Stream processing using Spark and Kafka
This is an example of stream processing using Apache Spark consuming data from Apache Kafka. The figure 1.1 shows the data-flow.
Figure 1.1 Architecture of data-flow
On the left is a Producer, who produces messages to Kafka. In the middle is Kafka and on the right is the Spark programm.
- The Producer is a Kafka producer. I use the confluent-kafka python API.
- The Kafka version I use is 2.12-2.3.0.
- The Spark version I use is 2.3.0-bin-hadoop2.7 and for the streaming processing I use the spark streaming API.

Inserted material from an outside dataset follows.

8.49], [1.12, 1.82, 8.42], [1.12, 6.18, 8.3], [1.16, 10.56, 8.45], [5.58, 1.79, 8.35], [5.55, 6.16, 8.28], [3.37, 9.56, 9.75], [7.76, 0.86, 9.85], [-1.03, 5.21, 9.64], [-0.99, 9.56, 9.77], [3.34, 0.86, 9.64], [3.31, 5.22, 9.45], [-2.28, 11.77, 10.63], [2.19, 3.11, 10.44], [2.13, 7.31, 10.48], [2.01, 11.89, 10.63], [6.33, 3.16, 10.47], [-2.34, 7.23, 10.5]], "top_of_the_easiest_route_A": [[2.47, 10.73, 22.03], [6.92, 1.78, 21.87], [-1.69, 6.35, 21.82], [-1.67, 10.73, 22.0], [2.73, 1.84, 21.8], [2.69, 6.47, 21.8], [-3.06, 12.84, 22.18], [1.31, 4.17, 22.2], [1.33, 8.51, 22.61], [1.31, 12.81, 22.71], [5.69, 4.06, 22.4], [-3.04, 8.52, 22.39], [-1.47, 6.17, 18.58], [-0.01, 8.82, 18.67], [0.01, 3.61, 18.57], [1.44, 6.21, 18.6], [2.9, 8.77, 18.66], [1.45, 1.0, 18.62], [2.92, 3.53, 18.58], [4.36, 6.16, 18.62], [-2.94, 8.82, 18.68], [-1.48, 11.44, 18.7], [4.38, 0.95, 18.68], [5.82, 3.57, 18.63], [1.46, 11.47, 18.73], [7.29, 0.95, 18.64], [-4.36, 11.51, 18.67], [5.84, 5.3, 19.82], [-1.47, 7.9, 19.74], [-1.44, 2.77, 19.66], [-0.02, 5.35, 19.8], [1.44, 7.9, 19.91], [0.0, 0.12, 19.78], [1.45, 2.79, 19.82], [2.9, 5.27, 19.65], [4.34, 7.86, 19.83], [-2.95, 10.54, 19.85], [2.88, 0.1, 19.75], [4.37, 2.69, 19.84], [-0.01, 10.6, 19.94], [1.47, 13.24, 19.92], [2.97, 10.55, 19.71], [3.41, 12.78, 21.88], [-0.92, 4.05, 21.73], [-0.78, 8.61, 21.86], [-0.72, 12.82, 21.89], [3.56, 4.15, 21.72], [3.52, 8.7, 21.86], [-3.93, 10.73, 22.68], [0.44, 1.92, 22.49], [0.45, 6.37, 22.61], [0.4, 10.7, 22.89], [4.8, 1.92, 22.72], [4.85, 6.37, 22.59], [4.25, 11.87, 1.02], [-0.13, 3.1, 0.88], [-0.16, 7.49, 0.96], [-0.2, 11.88, 1.05], [4.19, 3.13, 0.89], [4.25, 7.51, 0.94], [-3.18, 9.68, 1.78], [1.21, 0.92, 1.7], [1.21, 5.29, 1.67], [1.2, 9.66, 1.86], [5.57, 0.93, 1.78], [5.58, 5.3, 1.67], [3.4, 10.51, 3.21], [7.78, 1.76, 3.14], [-0.99, 6.11, 3.12], [-1.01, 10.5, 3.2], [3.37, 1.75, 3.12], [3.4, 6.12, 3.11], [-2.37, 12.7, 3.98], [2.02, 3.94, 3.91], [2.03, 8.31, 3.97], [2.01, 12.7, 4.0], [6.4, 3.94, 3.92], [-2.36, 8.3, 3.99], [4.21, 11.88, 5.37], [-0.19, 3.11, 5.3], [-0.16, 7.48, 5.39], [-0.19, 11.88, 5.38], [4.2, 3.12, 5.29], [4.23, 7.49, 5.34], [-3.17, 9.68, 6.2], [1.18, 0.91, 6.15], [1.17, 5.29, 6.09], [1.15, 9.7, 6.17], [5.58, 0.92, 6.14], [5.6, 5.31, 6.14], [3.42, 10.57, 7.61], [7.76, 1.74, 7.59], [-0.9, 6.16, 7.66], [-1.02, 10.5, 7.63], [3.37, 1.73, 7.5], [3.36, 6.16, 7.51], [-2.4, 12.67, 8.38], [1.97, 3.86, 8.24], [2.11, 8.53, 8.17], [2.04, 12.72, 8.4], [6.43, 3.96, 8.3], [-2.37, 8.26, 8.43], [4.19, 11.77, 10.16], [-0.18, 3.04, 10.06], [-0.36, 7.46, 10.37], [-0.2, 11.86, 9.94], [4.22, 3.07, 9.62], [3.86, 7.32, 9.94], [-3.3, 9.45, 10.55], [1.24, 0.9, 10.55], [1.22, 4.99, 10.48], [1.13, 9.61, 10.45], [5.42, 0.97, 10.47], [5.3, 5.16, 10.37], [-2.93, 10.67, 12.7], [2.91, 0.1, 12.5], [-1.49, 8.05, 12.6], [-0.02, 10.63, 12.52], [1.49, 13.16, 12.69], [-0.02, 5.42, 12.58], [1.44, 7.98, 12.48], [2.91, 10.56, 12.52], [-4.39, 13.14, 12.55], [1.41, 2.7, 12.59], [2.93, 5.33, 12.38], [4.4, 8.04, 12.52], [4.4, 2.69, 12.43], [5.9, 5.37, 12.66], [7.31, 2.67, 12.58], [-1.47, 9.76, 13.74], [-0.02, 12.36, 13.71], [-0.0, 7.13, 13.73], [1.45, 9.72, 13.71], [2.93, 12.31, 13.78], [1.46, 4.49, 13.68], [2.92, 7.1, 13.62], [4.36, 9.73, 13.76], [-2.92, 12.39, 13.77], [2.92, 1.84, 13.66], [4.38, 4.46, 13.63], [5.83, 7.14, 13.73], [5.84, 1.83, 13.72], [-1.44, 4.42, 13.7], [-0.02, 1.79, 13.74], [-2.93, 8.85, 14.96], [-1.44, 11.48, 14.96], [-1.47, 6.21, 14.93], [-0.01, 8.85, 14.92], [1.44, 11.45, 14.95], [-0.02, 3.59, 14.93], [1.48, 6.22, 14.86], [2.91, 8.82, 14.9], [4.35, 11.47, 14.98], [1.46, 0.96, 14.93], [2.94, 3.59, 14.86], [4.35, 6.21, 14.87], [4.37, 0.96, 14.94], [5.83, 3.56, 14.89], [7.31, 0.94, 14.95], [-1.47, 7.97, 16.19], [-0.01, 10.58, 16.22], [0.0, 5.35, 16.15], [1.45, 7.97, 16.18], [2.91, 10.57, 16.2], [1.47, 2.71, 16.15], [2.92, 5.34, 16.13], [4.37, 7.96, 16.17], [-2.92, 10.59, 16.22], [-1.46, 13.22, 16.2], [4.37, 2.7, 16.15], [5.83, 5.34, 16.15], [1.44, 13.21, 16.2], [7.29, 2.7, 16.16], [-4.39, 13.22, 16.2], [5.82, 7.08, 17.43], [-1.46, 9.72, 17.48], [-1.48, 4.47, 17.41], [0.0, 7.09, 17.42], [1.44, 9.72, 17.48], [0.01, 1.82, 17.4], [1.44, 4.44, 17.36], [2.91, 7.09, 17.42], [4.37, 9.71, 17.46], [-2.93, 12.33, 17.43], [2.92, 1.83, 17.42], [4.39, 4.44, 17.4], [0.01, 12.33, 17.5], [5.82, 1.82, 17.42], [2.9, 12.36, 17.47], [3.35, 9.65, 1.02], [7.76, 0.88, 0.94], [-1.04, 5.26, 0.85], [-1.06, 9.61, 0.98], [3.31, 0.84, 0.86], [3.33, 5.26, 0.81], [-2.31, 11.82, 1.87], [2.08, 3.05, 1.77], [2.09, 7.43, 1.82], [2.09, 11.83, 1.9], [6.48, 3.06, 1.79], [-2.31, 7.44, 1.82], [4.27, 12.76, 3.13], [-0.12, 3.99, 3.05], [-0.13, 8.34, 3.13], [-0.13, 12.76, 3.14], [4.26, 3.99, 3.04], [4.27, 8.36, 3.12], [-3.23, 10.54, 4.06], [1.15, 1.79, 4.0], [1.15, 6.17, 3.97], [1.14, 10.56, 4.05], [5.52, 1.8, 4.0], [5.53, 6.17, 3.99], [3.32, 9.63, 5.33], [7.72, 0.88, 5.29], [-1.05, 5.26, 5.27], [-1.04, 9.62, 5.35], [3.32, 0.88, 5.28], [3.32, 5.27, 5.26], [-2.32, 11.82, 6.24], [2.05, 3.05, 6.14], [2.06, 7.43, 6.19], [2.07, 11.84, 6.23], [6.46, 3.06, 6.18], [-2.29, 7.44, 6.25], [4.25, 12.76, 7.51], [-0.12, 4.01, 7.44], [-0.08, 8.32, 7.6], [-0.11, 12.75, 7.49], [4.26, 3.98, 7.39], [4.28, 8.39, 7.48], [-3.27, 10.56, 8.49], [1.1, 1.78, 8.41], [1.14, 10.61, 8.4], [5.56, 1.78, 8.34], [5.48, 6.15, 8.35], [3.28, 9.59, 9.79], [7.71, 0.85, 9.85], [-1.01, 5.22, 9.74], [-1.12, 9.62, 9.8], [3.31, 0.83, 9.61], [3.25, 5.14, 9.48], [-2.34, 11.78, 10.63], [2.2, 2.98, 10.45], [1.5, 6.94, 9.45], [1.95, 11.88, 10.61], [6.31, 3.11, 10.48], [-2.57, 7.25, 10.52]]}, "notes_on_the_results": {"doubts": ["For the Co vacancy, at the interface: in r²SCAN, the cell without the defect is magnetic, which may be an artefact.", "For the Co vacancy, at the interface: the final single point at its lowest form is magnetic, which lowers it by 0.21 eV in r²SCAN, and it wasn't relaxed in that state.", "For the Co vacancy, at the interface: the final single point at its highest point along [100] is magnetic, which lowers it by 0.25 eV in r²SCAN, and it wasn't relaxed in that state.", "For the Co vacancy, at the interface: the final single point at its highest point along [010] is magnetic, which lowers it by 0.25 eV in r²SCAN, and it wasn't relaxed in that state.", "For the Co vacancy, in the perfect crystal: the final single point at its highest point in any direction may be in another electronic state than the one that was relaxed, or differ by its mesh. Its largest force is 0.56 eV/Å."]}, "run_times": ["search for forms and paths on the learned potential PET-OMAT (248 atoms): 8,322 s on 16 vCPUs (AMD EPYC).", "r²SCAN relaxations of forms, paths and saddles in the DFT code, 32 runs (248 atoms): 355 to 2,830 s each on 16 vCPUs (AMD EPYC, Intel Xeon).", "search for forms and paths on the learned potential PET-OMAT, 8 runs (127 to 248 atoms): 3 to 1,088 s each on 8 vCPUs (AMD EPYC).", "r²SCAN single point, with a search for lower electronic states, in the DFT code, 20 runs (127 to 249 atoms): 32 to 834 s each on one H200.", "PBEsol stresses of the perfect crystal, for its lattice, in the DFT code (8 atoms): 11 s on 16 vCPUs (AMD EPYC).", "PBEsol single point, with a search for lower electronic states, in the DFT code, 6 runs (128 to 249 atoms): 23 to 56 s each on one H200.", "RPBE stresses of the perfect crystal, for its lattice, in the DFT code (8 atoms): 11 s on 16 vCPUs (AMD EPYC).", "RPBE single point, with a search for lower electronic states, in the DFT code, 7 runs (127 to 249 atoms): 22 to 71 s each on one H200.", "r²SCAN relaxations of forms, paths and saddles in the DFT code, 6 runs (127 atoms): 234 to 643 s each on 8 vCPUs (AMD EPYC).", "r²SCAN single point, with a search for lower electronic states, in the DFT code, 5 runs (127 atoms): 47 to 69 s each on one H100.", "PBEsol single point, with a search for lower electronic states, in the DFT code, 2 runs (127 atoms): 22 s each on one H100.", "RPBE single point, with a search for lower electronic states, in the DFT code (127 atoms): 29 s on one H100."]}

terms, HSE06 was 0.35 eV off on average (16% of their size). That missed our marks, but beat predicting no change between like cases. The others' mean misses were: HISS 0.36 eV (17%), r²SCAN 0.39 eV (18%). At the Si and Ge of a channel, its barriers counted from H₂ in the gas were on average 0.33 eV too low (21%), and its energies to free an H atom 0.48 eV too high (18%). Those are all in Si, SiGe, SiC or SiO₂, and no other material's, passivant's or step's energy was checked. r²SCAN's anharmonic X–H stretches were on average 2.2% from 12 measured ones, some of them on free surfaces. That missed our marks, but beat predicting no change between like cases. Against 10 measured levels of dangling bonds at Si and SiC under SiO₂, HSE06 was 0.58 eV off on average (28% of the gap). That failed our check, as it did no better between like cases than predicting no change. On Si its +1/0 levels were on average 0.31 eV too low (28%), and its 0/−1 levels 0.13 eV too high (12%). On SiC those of a C adatom over a second-layer C, which may not be the measured centre, were 2.01 eV too high (62%). Against 46 measured levels of main-group defects in bulk crystals, placed in the middle of such stacks' channels, HSE06 gave a value for 43, and was 0.13 eV off on average (7% of the gap). That missed our marks, but beat predicting no change between like cases. Against 24 measured levels of transition metals placed likewise, HSE06 was 0.18 eV off on average (13% of the gap). That passed our check. Against 9 measured levels in insulators, which are less surely assigned, HSE06 gave a value for 7, and was 0.54 eV off on average (8% of the insulator's calculated gap), mostly too low. That missed our marks, but beat predicting no change between like cases. Against 36 measured valence offsets at insulators, HSE06 was 0.73 eV off on average (36% of their size), mostly too low. That missed our marks, but beat predicting no change between like cases. HSE06's isotropic hyperfine couplings were a median of 22% from 9 measured ones. That missed our marks, but beat predicting no change between like cases."], "members": [{"member": "Ge", "note": "Bare: In HSE06 these atoms have left their sites in the clean stack, by up to 3.8 Å: in charge +3, O61; in charge +1, In5 and O61. The energies and levels of such a charge include that rearrangement. With the passivant: In charge +2 the atoms ended in different forms in HSE06 and r²SCAN, so part of their difference is one of structure.", "HSE06": 1.44, "HISS": 1.94, "TASK": 0.58, "r²SCAN": 0.56}, {"member": "Hf", "note": "Bare: In HSE06 these atoms have left their sites in the clean stack, by up to 2.0 Å: in charge +3, In5 and O61. The energies and levels of such a charge include that rearrangement. Bare: In charge +2 the atoms ended in different forms in HSE06 and r²SCAN, so part of their difference is one of structure. Bare: In HSE06's charge +3 the stack has rebonded well beyond the defect, and an atom over 5 Å away has moved by over 1 Å. Its energy and levels include that rearrangement. With the passivant: In HSE06 these atoms have left their sites in the clean stack, by up to 1.6 Å: in charge +4, In5. The energies and levels of such a charge include that rearrangement. With the passivant: In charge +4 the atoms ended in different forms in HSE06 and r²SCAN, so part of their difference is one of structure. With the passivant: In HSE06's charge +4 the stack has rebonded well beyond the defect, and an atom over 5 Å away has moved by over 1 Å. Its energy and levels include that rearrangement.", "HSE06": 1.19, "HISS": 1.61, "TASK": 0.37, "r²SCAN": 0.2}, {"member": "Si", "note": "Bare: In HSE06 these atoms have left their sites in the clean stack, by up to 3.8 Å: in charge +3 and +2, O61; in charge +1, In5 and O61. The energies and levels of such a charge include that rearrangement. With the passivant: In HSE06 these atoms have left their sites in the clean stack, by up to 1.5 Å: in charge +4, O61. The energies and levels of such a charge include that rearrangement.", "HSE06": 1.43, "HISS": 1.86, "TASK": 0.65, "r²SCAN": 0.6}, {"member": "Sn", "note": "Bare: In HSE06 these atoms have left their sites in the clean stack, by up to 1.9 Å: in charge +3 and +2, In5. The energies and levels of such a charge include that rearrangement. Bare: In charge +3 the atoms ended in different forms in HSE06 and r²SCAN, so part of their difference is one of structure. Bare: In HSE06's charge +3 and +2 the stack has rebonded well beyond the defect, and an atom over 5 Å away has moved by over 1 Å. Its energy and levels include that rearrangement. With the passivant: In HSE06 these atoms have left their sites in the clean stack, by up to 1.8 Å: in charge +4, In5. The energies and levels of such a charge include that rearrangement. With the passivant: In HSE06's charge +4 the stack has rebonded well beyond the defect, and an atom over 5 Å away has moved by over 1 Å. Its energy and levels include that rearrangement.", "HSE06": 1.14, "HISS": 1.54, "TASK": 0.5, "r²SCAN": 0.35}, {"member": "Ti", "HSE06": 1.3, "HISS": 1.73, "TASK": 0.44, "r²SCAN": 0.45}], "agreement": {"margin": 0.05, "all methods": {"on_each_member's_sign": {"agree": 5, "disagree": 0}, "on_each_pair's_order": {"agree": 7, "disagree": 3}}, "HISS against HSE06": {"on_each_member's_sign": {"agree": 5, "disagree": 0}, "on_each_pair's_order": {"agree": 8, "disagree": 0, "too_close_to_tell": 2}, "mean_difference": 0.436, "mean_absolute_difference_as_percent_of_the_mean_size": 33.5, "mean_absolute_difference_in_changes_between_members_as_percent_of_their_mean_size": 25.0}, "TASK against HSE06": {"on_each_member's_sign": {"agree": 5, "disagree": 0}, "on_each_pair's_order": {"agree": 7, "disagree": 1, "too_close_to_tell": 2}, "mean_difference": -0.792, "mean_absolute_difference_as_percent_of_the_mean_size": 60.9, "mean_absolute_difference_in_changes_between_members_as_percent_of_their_mean_size": 61.9}, "r²SCAN against HSE06": {"on_each_member's_sign": {"agree": 5, "disagree": 0}, "on_each_pair's_order": {"agree": 8, "disagree": 0, "too_close_to_tell": 2}, "mean_difference": -0.868, "mean_absolute_difference_as_percent_of_the_mean_size": 66.8, "mean_absolute_difference_in_changes_between_members_as_percent_of_their_mean_size": 53.6}}}, {"quantity": "the level +4/+3 with the passivant, in eV over the valence edge of amorphous In₂O₃", "methods_and_checks": ["Plane-wave PAW DFT, with waves that fade out about a cutoff of 510 eV and end at 561, the one k-point (¼, ¼, ¼) and 0.01 eV of Gaussian smearing. The meta-GGA r²SCAN and the screened hybrid HSE06 each relaxed all the atoms, at a fixed lattice. The learned potential PET-MAD proposed the forms. Each defect is in its lowest held charge, and a group such as OH is whole unless a note says otherwise. A layer's band edges are calculated apart, in the same functional on a k-mesh, and lined up by the potential at its inner atoms. They are the bulk material's, and lack a thin layer's confinement, though a monolayer's are those of the lone sheet. A crystal's have r²SCAN's shift from spin–orbit coupling, which nothing else has, and a glass's lie in the tails of its bands. Against 10 measured activation energies of H₂'s reaction with dangling bonds and of the H's loss, with zero-point terms, HSE06 was 0.35 eV off on average (16% of their size). That missed our marks, but beat predicting no change between like cases. The others' mean misses were: HISS 0.36 eV (17%), r²SCAN 0.39 eV (18%). At the Si and Ge of a channel, its barriers counted from H₂ in the gas were on average 0.33 eV too low (21%), and its energies to free an H atom 0.48 eV too high (18%). Those are all in Si, SiGe, SiC or SiO₂, and no other material's, passivant's or step's energy was checked. r²SCAN's anharmonic X–H stretches were on average 2.2% from 12 measured ones, some of them on free surfaces. That missed our marks, but beat predicting no change between like cases. Against 10 measured levels of dangling bonds at Si and SiC under SiO₂, HSE06 was 0.58 eV off on average (28% of the gap). That failed our check, as it did no better between like cases than predicting no change. On Si its +1/0 levels were on average 0.31 eV too low (28%), and its 0/−1 levels 0.13 eV too high (12%). On SiC those of a C adatom over a second-layer C, which may not be the measured centre, were 2.01 eV too high (62%). Against 46 measured levels of main-group defects in bulk crystals, placed in the middle of such stacks' channels, HSE06 gave a value for 43, and was 0.13 eV off on average (7% of the gap). That missed our marks, but beat predicting no change between like cases. Against 24 measured levels of transition metals placed likewise, HSE06 was 0.18 eV off on average (13% of the gap). That passed our check. Against 9 measured levels in insulators, which are less surely assigned, HSE06 gave a value for 7, and was 0.54 eV off on average (8% of the insulator's calculated gap), mostly too low. That missed our marks, but beat predicting no change between like cases. Against 36 measured valence offsets at insulators, HSE06 was 0.73 eV off on average (36% of their size), mostly too low. That missed our marks, but beat predicting no change between like cases. HSE06's isotropic hyperfine couplings were a median of 22% from 9 measured ones. That missed our marks, but beat predicting no change between like cases."], "members": [{"member": "Hf", "note": "In HSE06 these two charges are never the lowest together. Bare: In HSE06 these atoms have left their sites in the clean stack, by up to 2.0 Å: in charge +3, In5 and O61. The energies and levels of such a charge include that rearrangement. Bare: In charge +2 the atoms ended in different forms in HSE06 and r²SCAN, so part of their difference is one of structure. Bare: In HSE06's charge +3 the stack has rebonded well beyond the defect, and an atom over 5 Å away has moved by over 1 Å. Its energy and levels include that rearrangement. With the passivant: In HSE06 these atoms have left their sites in the clean stack, by up to 1.6 Å: in charge +4, In5. The energies and levels of such a charge include that rearrangement. With the passivant: In charge +4 the atoms ended in different forms in HSE06 and r²SCAN, so part of their difference is one of structure. With the passivant: In HSE06's charge +4 the stack has rebonded well beyond the defect, and an atom over 5 Å away has moved by over 1 Å. Its energy and levels include that rearrangement.", "HSE06": 2.29, "HISS": 2.86, "TASK": 1.2, "r²SCAN": 0.87}, {"member": "Sn", "note": "In HSE06 these two charges are never the lowest together. Bare: In HSE06 these atoms have left their sites in the clean stack, by up to 1.9 Å: in charge +3 and +2, In5. The energies and levels of such a charge include that rearrangement. Bare: In charge +3 the atoms ended in different forms in HSE06 and r²SCAN, so part of their difference is one of structure. Bare: In HSE06's charge +3 and +2 the stack has rebonded well beyond the defect, and an atom over 5 Å away has moved by over 1 Å. Its energy and levels include that rearrangement. With the passivant: In HSE06 these atoms have left their sites in the clean stack, by up to 1.8 Å: in charge +4, In5. The energies and levels of such a charge include that rearrangement. With the passivant: In HSE06's charge +4 the stack has rebonded well beyond the defect, and an atom over 5 Å away has moved by over 1 Å. Its energy and levels include that rearrangement.", "HSE06": 2.07, "HISS": 2.49, "TASK": 1.41, "r²SCAN": 1.07}], "agreement": {"margin": 0.05, "all methods": {"on_each_member's_sign": {"agree": 2, "disagree": 0}, "on_each_pair's_order": {"agree": 0, "disagree": 1}}, "HISS against HSE06": {"on_each_member's_sign": {"agree": 2, "disagree": 0}, "on_each_pair's_order": {"agree": 1, "disagree": 0}, "mean_difference": 0.495, "mean_absolute_difference_as_percent_of_the_mean_size": 22.7, "mean_absolute_difference_in_changes_between_members_as_percent_of_their_mean_size": 68.2}, "TASK against HSE06": {"on_each_member's_sign": {"agree": 2, "disagree": 0}, "on_each_pair's_order": {"agree": 0, "disagree": 1}, "mean_difference": -0.875, "mean_absolute_difference_as_percent_of_the_mean_size": 40.1, "mean_absolute_difference_in_changes_between_members_as_percent_of_their_mean_size": 195.5}, "r²SCAN against HSE06": {"on_each_member's_sign": {"agree": 2, "disagree": 0}, "on_each_pair's_order": {"agree": 0, "disagree": 1}, "mean_difference": -1.21, "mean_absolute_difference_as_percent_of_the_mean_size": 55.5, "mean_absolute_difference_in_changes_between_members_as_percent_of_their_mean_size": 190.9}}}]}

- The python version I use is 3.6.9
Below is a example from the beginning, where the Producer published messages to the Kafka, to the moment in which the Spark programm consumes the messages and process them. The messages that the Producer published, each contains a name of a phone.
Figure 1.2 shows tha Kafka saved succesfully the messages that the Producer send. The messages that the Producer send were fifteen.
Figure 1.2 Producer produces messages to Kafka
Next, Figure 1.3 shows the messages that are saved in the topic 'Test' of Kafka, in which the Producer publishes the messages.
Figure 1.3 Messages saved in the topic 'Test' of Kafka
Each line in Figure 1.3 is a different message. Each message is a name of a phone.
The Spark programm, which use spark streaming, uses a tumbling window of four seconds. In the messages that it groups every four seconds, it uses MapReduce to process them. For each message, it produces a key-value pair. The key is the name of the phone and the value is 1. The reduce functions adds the values of the similarly keys. Figure 1.4 shows the the results of the MapRuduce for the Spark programm.
Figure 1.4 Spark programm execution
From the result of the MapReduce of the first grouped messages we can understand that there were two messaged. One Huwai P30 and one Samsung galaxy 9. Next, from the result of the MapReduce of the second grouped messages we can understand that there were four messaged. Two Samsung galaxy 9 and two Apple iphone 11. The same way we analyze the nexts results of the MapReduces.